Just to put things in perspective, it is estimated that there are upwards of 111 million boomers in Canada, the US, the UK and Australia combined. Although there doesn’t appear to be any actual census numbers, it is again estimated that boomers own 16- 50% of all businesses. If one assumed the lower end of the estimate of 20%, that translates into a potential 20,000,000 businesses coming to market between now and 2022 in these four countries. That’s over 5,000 businesses a day, every day for the next 10 years. If you think you have competition now in running your business, just wait until you try to sell it because you’ll most likely be smack dab in the middle of a buyers market. Granted many of the businesses cannot or will not be sold because they are just too small or are based on personal services with limited appeal.
With all the noise on how ill prepared baby boomers in general are for retirement, I can only assume the boomer business owner is no better off. Far too many boomers are banking on the sale of their businesses to fund their retirements and have not made any alternative plans. For the owners of better run businesses this may be a safe bet, but I would still temper the expectation given the impending glut of businesses coming to market.
So if you’re a boomer planning on retiring on the proceeds from the sale of your businesses, here are three things you need to do this year to start the process;
Get An Evaluation
Quit guessing at what you think your business is worth, have it evaluated.

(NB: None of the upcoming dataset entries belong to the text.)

Simulation summary

[our DFT code (r2SCAN)] ZnTe, doped with 10^18.8 cm⁻³ P, grown at 1000 °C with anion share 0.5: log10 of the holes per cm³ = 18.91, log10 of the compensating charge per cm³ = 12.29, log10 of the solubility per cm³ = 20.16, supersaturation = -0.678 eV
[VASP (PBEsol with hybrid band edges)] 4H-SiC grown at T = 1700 °C with anion share 0.8 and doped with Al to 10^18.5 cm^-3: log10 of the holes per cm³ = 16.24, log10 of the compensating charge per cm³ = 14.47, log10 of the solubility per cm³ = 19.60, supersaturation = -0.771 eV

At the r²SCAN and r²SCAN+rVV10 level, monoclinic Ga2AlTe3 (space group C2/m) shows a static dielectric constant κ of 9.9.

According to r²SCAN+rVV10, Si(SO4)2 (space group C2/m) (at 300 K) has a lattice thermal conductivity κ_L of an individual 100 nm crystallite along the a axis of 1.2 W/m·K, a b-axis lattice thermal conductivity of a single 100 nm grain of 0.65 W/m·K and a c-axis κ_ph within one 100 nm crystallite of 15 W/m·K.

At the r2SCAN level, tetragonal ZnGa2S4 (zinc thiogallate) (space group P-42m) shows an ω_max of 398 cm⁻¹, a highest long-wavelength LO phonon frequency ω_LO of 392 cm⁻¹, a mean phonon frequency of 228 cm⁻¹, a Debye temperature θ_D from the average phonon frequency of 437 K, a largest frequency gap in the phonon band structure of 36 cm⁻¹ and a phonon zero-point energy E_ZP of 42.4 meV per atom.

At the r2SCAN level, rhombohedral Cu3VSeS3 (space group R3m) (temp. 300 K) shows a phonon thermal conductivity (κ_ph) of 9.0 W/m·K, a lattice thermal conductivity without isotope scattering of 9.2 W/m·K, a κ_L at 100 nm grain size of 4.0 W/m·K, a lattice contribution to the thermal diffusivity of 4.9 mm²/s, a ρc_v of 1.86 MJ/(m³ K) and an anharmonic phonon linewidth as a percentage of phonon frequency (weighted by heat capacity) of 1.5.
Calculated properties

DD-RSH-CAM predicts that Y6WO12 (space group R-3) (under uniaxial strain of +2.4% in the [0001] direction) has a computed Eg (direct) of 6.130 eV.

rVV10 predicts that SbAs3O4F4 (space group P1) has a theoretical density of 4.002 g/cm³, an average nearest-neighbour interatomic distance of 1.853 angstrom, a lattice constant a of 5.950 angstrom, a length of lattice vector b of 6.140 angstrom, a c of 6.466 angstrom and a mean nearest-neighbour (NN) distance of arsenic for a coordination number of 3 of 1.838 angstrom.

DFT-r2SCAN predicts that ScRhPtIn (space group I-4m2) has a lattice constant a of 4.308 angstrom, a c of 7.249 angstrom, a theoretical density of 11.30 g/cm³ and an average nearest-neighbour interatomic distance of 2.815 angstrom.

DFT-r2SCAN gives GeSn6C (space group P3m1) (+2.4% biaxial (0001) strain at constant perpendicular cell length) (remark: without LO-TO splitting) a highest phonon wavenumber at q = 0 (without LO–TO splitting) of 506 cm^-1.

DFT-r2SCAN predicts that ordered In0.5Al0.5P (space group P-4m2) (biaxially strained by +2% in the (001) plane) has a V/N of 23.3 Å3/atom.

DFT-r2SCAN gives ordered Sn0.375Si0.125Ge0.5 (space group Cm) (under uniaxial strain of +1.5% in the [001] direction) a lowest zone-centre optic mode frequency (negative when imaginary) of 40.75 cm^-1.

PET-OMAD-S+D3(BJ) (machine-learned potential) gives wurtzite BP (space group P63mc) (+0.8% uniaxial strain along [0001]) an energy relative to the unstrained structure of 1.022 meV/atom and a uniaxial stress (tension positive) of 3.425 GPa.

DFT-PBEsol gives TaAuPtPd (space group I-4m2) an electronic density of states near the Fermi level (within about 0.2 eV) of 0.741 states/eV per atom, an avg. Fermi velocity vF of 2.849 10⁵ m/s, a G_VRH of 80.71 GPa, a Young's modulus (Voigt–Reuss–Hill average) of 218.5 GPa, an elastic tensor component C11 of 316.2 GPa and an elastic tensor component C12 of 217.6 GPa.

MACE-MPA-0 (machine-learned potential) gives ordered In0.5Ga0.5Te (space group I4/mcm) (uniaxial [100] strain of -1.5%, laterally clamped) (remark: without LO-TO splitting) a highest phonon wavenumber at q = 0 (without LO–TO splitting) of 210 cm^-1.

SG4 gives CdZnSSe (space group Pmm2) a V/N of 23.5 Å3/atom.

DFT-r2SCAN predicts that Li4Zr2Se3S3 (space group Cm) has an εs of 16.5.

DFT-r2SCAN gives AlBP2 (space group Cm) a mean nearest-neighbour (NN) distance of boron for a coordination number of 4 of 2.060 angstrom and a mean nearest-neighbour (NN) distance of aluminum for a coordination number of 4 of 2.307 angstrom.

An evaluation is expensive, but it does give you a reality check and provides a valuation benchmark. In many cases, it will serve to highlight any deficiencies you may be ignoring that will negatively impact the saleability of your enterprise. Additionally, having a formal evaluation in hand at negotiating time will give you the confidence to justify your asking price. The money spent will more than be justified by allowing you to set realistic expectations and increasing your odds of selling your business.
Strengthen your balance sheet
The easiest way to justify your asking price is to maximize the profitability your company. Pledge to eliminate or significantly reduce all unnecessary expenses. Although this should be done regularly, we are all guilty of not paying attention to some of the minutia and before you know it you’ve incrementally increased your overhead by a few percentage points. Not only is your company less profitable while you still own it, but it will also affect your final selling price, so you get hit twice.
Get out of your own way
I’ve said this a hundred times. Most business owners can’t get out of their own way. A business that is dependent on the owner is far less valuable than an organization that can operate on its own. As an owner you need to let go and let your employees pick up the slack. If they can’t, train them and do it now! Don’t know how or where to start? Begin today by making them provide the solution to the next problem they bring you. Ask them how they would deal with the issue. If it’s close enough, let them execute it, if not, ask them a series of “what if” questions to get them used to thinking about the impact of their solution on the company and on the client. Of course this is not easy or painless, but then again you should have been doing this all along!
It has been said that the Baby Boomers have enjoyed more successes and better lifestyles than previous generations. So, if you’re Boomer owner and you hope to enjoy your retirement, you better start planning to sell your business now, because hoping and praying is not a strategic initiative.